Is it OK to date a co-worker?
I am no love guru, but I do know that you can’t stop love when it’s happening. And when it occurs at a tricky crossroad that may endanger your career, we all know that we shouldn’t just let Cupid shoot you. Do you, therefore, have to make a choice between the two or should you strike a compromise that allows you, your partner, and the organization to be in their happy places?
Here are five questions you may want to consider before you finally decide to take the plunge:
Is it allowed by your company?
While many companies are progressive these days, most still implement what we call as "fraternization" or the limiting of relationships at work to the professional sphere to ensure focus and objectivity in all work processes.
Consider checking your HR manual first if your company regulates this. Companies that "fraternize" do not allow employees to enter exclusive romantic relationships and marriage (some do allow if both do not work in the same department or any related function).
And even if you plan to be hush-hush to avoid this regulation, do note that rumors spread fast. At some point, someone will call you out and you may just be sent to the principal’s office.
How will this affect your work performance and in the long-run, your career?
Seeing your partner every day at work can be a double-edged sword. On the one hand, it’s a blessing to multitask your personal and career life in the same office building. On the other, it can also serve as an unavoidable distraction that derails you from your career goals.
Weigh the possibilities: is having your partner in the office for the better, e.g., she’s your accessible support system. Or is this going to be a clock sucker because you spend too much time together? You might just be sacrificing the usual time you spend on networking or pushing sales in the field.
How will this affect your co-workers’ perception of you?
You can’t control what people think about you. Couples who work in the same teams will always be perceived as favoring each other that may compromise fairness. “It’s so unfair that my boss never calls out Anna’s tardiness just because they’re dating,” says one of your direct reports.
When people think you are partial to someone, they disengage and call foul. They believe that every effort that they do won’t matter because you already have a predisposition. Some of them may think that you got your promotion by favor and not by merit. Visualize this possibility and see how this can compromise your relationships with other people in the company that you need for your success.
If this goes wrong, how will this affect your job?
It is such a tragedy to break up with your own boss, your teammate, or anyone you work with on a project that’s already stressful. Not only will it be challenging (heart-wrenching, I should say) to move on when you have to see your ex-partner every day, but you also endanger your career if it rests in their hands.
The familiar movie line in romantic comedies goes like this: “I’d rather be friends with you because I don’t want to ruin the great friendship that we have.” It seems this line is too famous because it is true— some relationships are nice to daydream about, but the consequences are just too much that it’s not worth pursuing.
Finally, how will you and your partner work this out? What are the ground rules?
Assuming you successfully got past the stage of getting the “relationship permit,” how will you keep the professional space that will keep everyone in 'business as usual' mode? How physically intimate will you be in the office? Does your partner want to always spend lunches together or go home together?

**The task:** According to the text on dating a co-worker, which document should be consulted first to find out whether the company regulates workplace relationships?

**Data records:**
Surrogate-model predictions

surrogate HSE06 gives the nearest-neighbour configuration of the Co interstitial and an extra Cl atom between lattice sites in silicon a binding energy (positive if they attract) (Cl_i(+1) + Co_i(+1) → Cl_i–Co_i(+2)) of 0.01 eV.

estimated HSE06 predicts that K at an Al site paired with an O vacancy in theta-Al2O3 (C2/m) (remark: shallow levels aren't counted) has a transition level above valence band (+2/+1) of 0.72 eV.

ML-HSE06 gives Ca on Zr's site next to P on O's site in monoclinic ZrO2 (P21/c) (remark: shallow levels aren't counted) a +3/+1 charge-state transition energy above the VBM of 2.62 eV.

ML-HSE06 predicts that the first-neighbour pair formed by Br occupying one N site and Sc substituting for Al in wurtzite AlN (remark: shallow levels aren't counted) has a transition level above valence band (+2/+1) of 4.2 eV.

ML-HSE06 predicts that the Cu interstitial and the S-on-O substitution on neighbouring sites in bixbyite In2O3 (Ia-3) has a neutral-state association energy of 0.41 eV.

surrogate HSE06 predicts that the Fe_i defect paired with substitutional W on the Hf site at nearest-neighbour distance in polar orthorhombic HfO2 has an energy gain upon W_Hf(-2) + Fe_i(0) → W_Hf–Fe_i(-2) of 0.98 eV.

estimated HSE06 gives Ag replacing a B atom next to a Mo_B substitution in bulk hexagonal BN (remark: shallow levels aren't counted) a transition level above valence band (+2/+1) of 0.92 eV.

ML-HSE06 predicts that an extra, interstitial K atom beside interstitial H in β-Ga2O3 (remark: shallow levels aren't counted) has a location of ε(+2/0) above the valence band edge of 4.11 eV.

surrogate HSE06 predicts that the Sr-on-Ga substitution and a single Si atom replacing Ga on neighbouring sites in wurtzite GaN (P63mc) has a complex binding energy, Si_Ga(+1) + Sr_Ga(-1) → Si_Ga–Sr_Ga(0) of 0.69 eV.

estimated HSE06 predicts that the Nb_Si-Cu_i pair in alpha-quartz SiO2 (P3221) has a binding energy (positive if they attract) (Nb_Si(+1) + Cu_i(+1) → Nb_Si–Cu_i(+2)) of -0.76 eV.

surrogate HSE06 gives a vacancy left by a missing Zr atom adjacent to the Mn_i defect in Hf0.5Zr0.5O2 in hafnia's polar orthorhombic form, with Hf and Zr in alternate (001) planes a stabilization energy of the pair in v_Zr(-3) + Mn_i(+3) → v_Zr–Mn_i(0) of 5.46 eV.

surrogate r2SCAN predicts that P migration by the vacancy mechanism in BeO (P63mc) (wurtzite, on O's site, paired with a vacancy of O, charge -1) has a rate-limiting migration barrier of 5.05 eV.

estimated HSE06 gives Ti on Si's site next to interstitial vanadium (V, which isn't a vacancy) in 4H-SiC (P63mc) (remark: shallow levels aren't counted) a charge-state transition level (2+/+) referenced to the VBM of 1.25 eV.

ML-HSE06 predicts that O substituting for C directly beside C at an interstitial site in diamond has a binding energy (positive if they attract) (Fermi level at mid-gap) of 5.34 eV.

ML-predicted HSE06 gives Na at a Ga site beside a Ga_As substitution in zinc-blende GaAs a neutral complex dissociation energy of 1.44 eV.

estimated HSE06 gives an O vacancy paired with a Cu interstitial in rutile SnO2 (remark: shallow levels aren't counted) a +4/+3 level below the conduction band minimum of 2.16 eV.

estimated r2SCAN gives interstitial Co, q = 0 in anatase TiO2 a kinetic barrier to long-range diffusion of 0.62 eV.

**Expected answer:** The HR manual.